More empirical examples disprove DPT.

Nisley 8 (Thomas Jay Nisley, Prof. of International Studies, Southern Polytechnic State University, “The Pugnacious and the Pacific: Why Some Democracies Fight Wars” International Politics (2008) 45, 168–181)

There is a clear and sharp difference in the use of international violence among democracies. When examining the involvement in militarized interstates disputes (defined as use of force or war) among the continuously democratic states between the years 1950 and 2001, an interesting finding emerges. 'Of the 283 discrete involvements by these stable democracies, just four countries carried out 75.6% of these (19% of the whole group): Israel, the United States, India, and the United Kingdom' (Müller, 2004, 495).
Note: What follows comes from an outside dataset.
According to ML-DFT (r2SCAN), amorphous Co71P13Nb11C5 (remark: a learned potential made the glass) has a formation energy per atom of -0.05 eV atom⁻¹.
According to ML-r2SCAN+rVV10, melt-quenched amorphous Ni₀.₅₅B₀.₀₈C₀.₃₁N₀.₀₆ (ρ = 1.776 g/cm³) (remark: a learned potential made the glass) has a formation energy per atom of 0.35 eV atom⁻¹.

These four states accounted for 214 of the militarized interstate disputes over the period of observation. In contrast, the remaining 18 states only accounted for 69 militarized interstate disputes with three states (Luxemburg, Finland, and Austria) not having engaged in a single militarized interstate dispute during the 51-year period. A likely counter argument is that small states have little chance to get involved militarily. However, in an age of coalition warfare, military involvement by small states is relatively easy as they can join with larger states as they project power. President Bush's 'coalition of the willing' included many small states such as El Salvador and the Dominican Republic in the military involvement in Iraq. How do we make sense of this discrepancy in the pugnacity of democracies? To get to the heart of Müller's explanation, we must look at the identified causes of the democratic peace and Müller's evaluation of these explanations.